Thursday, February 20, 2014

Specialty and canned foods find way to pantry

 
Boiled egg trick
I’ll be off this boiled egg kick by the time you read this. I was going hitting them hard to get back in line after holiday parties. One morning I started water boiling before it was time to head off for work, then realized time was short. I got a trusty stainless steel coffee tumbler and gently filled it with the hot water and egg. Sure enough, by lunch I enjoyed that fully cooked egg with both red and black pepper.

Phoenicia Specialty Foods
Block off time and go with people who “get it.” If you get to a Phoenicia Specialty Foods Store in Houston over the holidays be prepared to travel the globe in aisles and fill that cart with everything from tins of fish and penguin-shaped jars filled with honey to hookah pipes and metal squirrels that crack hazel nuts by turning their tails.
I’d been hearing about these stores and I got to the one featuring a conveyor belt of pita type breads that spirals from overhead into the ground-floor bakery.

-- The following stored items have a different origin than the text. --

Cu₉In₄ (P-43m, #215), at 2.5 GPa by PET-OMAD-S (machine-learned potential) (remark: without LO-TO splitting) -> highest-frequency Γ mode without LO–TO splitting 238 cm-1
CoNi4Ru2Si4 (P3m1) by PET-OMat-S (machine-learned potential) (remark: without LO-TO splitting) -> highest-frequency Γ mode without LO–TO splitting 393 cm-1
C₁₈H₁₄O₂S₂ (P-1, #2) by PET-MAD-S 1.6+D3(BJ) (machine-learned potential) (remark: without LO-TO splitting) -> highest-frequency Γ mode without LO–TO splitting 3198 cm-1
As2Se3, sheet, -1.2% biaxial strain in its plane by DFT (r2SCAN) (remark: without LO-TO splitting) -> highest-frequency Γ mode without LO–TO splitting 265 cm-1
TaW₆Al (R-3m, #166) by PET-OMat-S (machine-learned potential) (remark: without LO-TO splitting) -> highest-frequency Γ mode without LO–TO splitting 302 cm-1
Cs₂UO₄ (Cmmm, #65) by DFT-PBEsol (remark: without LO-TO splitting) -> highest-frequency Γ mode without LO–TO splitting 695 cm-1
ScIn3AlN5 (R3m) by SevenNet-0 (machine-learned potential) (remark: without LO-TO splitting) -> highest-frequency Γ mode without LO–TO splitting 683 cm-1
LiScSe2 (P3m1) by PET-OMat-S (machine-learned potential) (remark: without LO-TO splitting) -> highest-frequency Γ mode without LO–TO splitting 353 cm-1
UCuGa (P-62m, #189) by DFT (r2SCAN) (remark: doubtful; without LO-TO splitting) -> highest-frequency Γ mode without LO–TO splitting 201 cm-1
MgHgZn₂S₃Se (Cm, #8) by DFT-PBEsol (remark: without LO-TO splitting) -> highest-frequency Γ mode without LO–TO splitting 344 cm-1
CdSbI (P2₁/m, #11) by r2SCAN+D3(BJ) (remark: doubtful; without LO-TO splitting) -> highest-frequency Γ mode without LO–TO splitting 193 cm-1
cubic BaZrO3 (Pm-3m), -3% biaxial strain in the (110) plane by DFT (r2SCAN) (remark: without LO-TO splitting) -> highest-frequency Γ mode without LO–TO splitting 593 cm-1 [experiment: unstrained BaZrO3 (cubic perovskite, Pm-3m): highest zone-centre phonon = 516 cm⁻¹ (single crystal, infrared reflectivity with Kramers-Kronig analysis)]
CsKCa₂As₂ (P4mm, #99) by DFT-PBEsol (remark: without LO-TO splitting) -> highest-frequency Γ mode without LO–TO splitting 221 cm-1
La₆SiPb₂ (Amm2, #38) by SevenNet-l3i5 (machine-learned potential) (remark: doubtful; without LO-TO splitting) -> highest-frequency Γ mode without LO–TO splitting 244 cm-1
TiNbSn₂As₂ (P4mm, #99) by PET-OMAD-S (machine-learned potential) (remark: without LO-TO splitting) -> highest-frequency Γ mode without LO–TO splitting 283 cm-1
HfCr4Al3 (P4/mmm) by DFT (r2SCAN) (remark: without LO-TO splitting) -> highest-frequency Γ mode without LO–TO splitting 317 cm-1
Y₂Ni₃InGe₄ (P-4m2, #115) by DFT-PBEsol (remark: without LO-TO splitting) -> highest-frequency Γ mode without LO–TO splitting 297 cm-1
GaAl₂PAs₂ (Imm2, #44), -1% biaxial strain in the (100) plane by DFT-PBEsol (remark: without LO-TO splitting) -> highest-frequency Γ mode without LO–TO splitting 435 cm-1
SrRhO6Cl (P312) by SevenNet-0+D3(BJ) (machine-learned potential) (remark: without LO-TO splitting) -> highest-frequency Γ mode without LO–TO splitting 682 cm-1
Cs₂Cd₂AsBi (P4mm, #99) by PET-OMAD-S (machine-learned potential) (remark: without LO-TO splitting) -> highest-frequency Γ mode without LO–TO splitting 147 cm-1
CdBi2 (P-3m1) by DFT-PBEsol (remark: without LO-TO splitting) -> highest-frequency Γ mode without LO–TO splitting 98 cm-1
ScAl4N5 (Immm) by DFT-PBEsol (remark: without LO-TO splitting) -> highest-frequency Γ mode without LO–TO splitting 785 cm-1
CS₂ (P4₂/mnm, #136), +2.25% biaxial strain in the (001) plane by r2SCAN+D3(BJ) (remark: without LO-TO splitting) -> highest-frequency Γ mode without LO–TO splitting 1546 cm-1 [experiment: unstrained CS2 (Cmce): highest zone-centre phonon = 1530 cm⁻¹ (ATR infrared)]
Zr2N2Te (Immm) by SOGGA11 (remark: without LO-TO splitting) -> highest-frequency Γ mode without LO–TO splitting 628 cm-1
Li₂TlCl₅ (I4mm, #107) by DFT-PBEsol (remark: without LO-TO splitting) -> highest-frequency Γ mode without LO–TO splitting 334 cm-1
Ca₃Ga₃Sn₂VO₁₄ (P321, #150) by PET-OMAD-S+D3(BJ) (machine-learned potential) (remark: without LO-TO splitting) -> highest-frequency Γ mode without LO–TO splitting 746 cm-1
LaRuAl (C2/m, #12) by MACE-MPA-0 (machine-learned potential) (remark: without LO-TO splitting) -> highest-frequency Γ mode without LO–TO splitting 313 cm-1
HfTaAg (P4/nmm) by DFT-PBEsol (remark: without LO-TO splitting) -> highest-frequency Γ mode without LO–TO splitting 170 cm-1
C₆H₈Cl₂N₂Ni (P2/c, #13), at 3 GPa by rVV10 (remark: without LO-TO splitting) -> highest-frequency Γ mode without LO–TO splitting 3206 cm-1
FrK₂Cu₃Sb₂ (R-3m, #166) by PET-MAD-S 1.6 (machine-learned potential) (remark: without LO-TO splitting) -> highest-frequency Γ mode without LO–TO splitting 250 cm-1
Fe2CoPt8 (C2/m) by EAM (force field) (remark: without LO-TO splitting) -> highest-frequency Γ mode without LO–TO splitting 226 cm-1
Sn₃SeTe₂ (P-3m1, #164) by DFT-PBEsol (remark: without LO-TO splitting) -> highest-frequency Γ mode without LO–TO splitting 142 cm-1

An international treat of shoppers stocking up on teas, chocolates and canned goods from their homelands made this an adventure that could come with a sandwich and coffee break if you plan it right. I can’t get enough of this kind of thing and want to hit every store. As the parking lot sign invites, “Thank you, yum again.”

Got cans in your pantry?
Of course you do. Mine are weird, including squid in its own ink. I roll that way. A survey shows we love our canned foods:
A new survey commissioned by Cans Get You Cooking,” a program of the Can Manufacturers Institute (CMI), reveals that for a majority of Americans, a home-cooked meal means turning to their pantry – or Cantry™. An overwhelming 98 percent of Americans currently have canned foods in their kitchens, with the average pantry stocked with 24 cans.
 
Canned corn is king, and vegetables top the list of America’s most popular canned ingredients (present in 79 percent of American homes), followed by beans (74 percent), broths, stocks and condensed cooking soups (71 percent), fruits (67 percent) and meats and seafood (54 percent).
  Here are more findings:
* The average number of canned food items used each week is five. That’s a can each weekday
* Busy parents streamline their meal prep with canned foods, and 86 percent agree they do not go a week without using cans.
* Among those who keep canned fruits in their Cantry, canned peaches (67 percent) and canned pineapple (63 percent) are the most commonly found in America’s Cantry, followed by canned fruit cocktail (56 percent) and pears (52 percent).
* Among all Americans, the top four canned fruit and vegetable classics after corn are: green beans, tomatoes (whole, diced or pureed), peas and peaches.
* On average, Americans throw away spoiled fresh produce twice a month.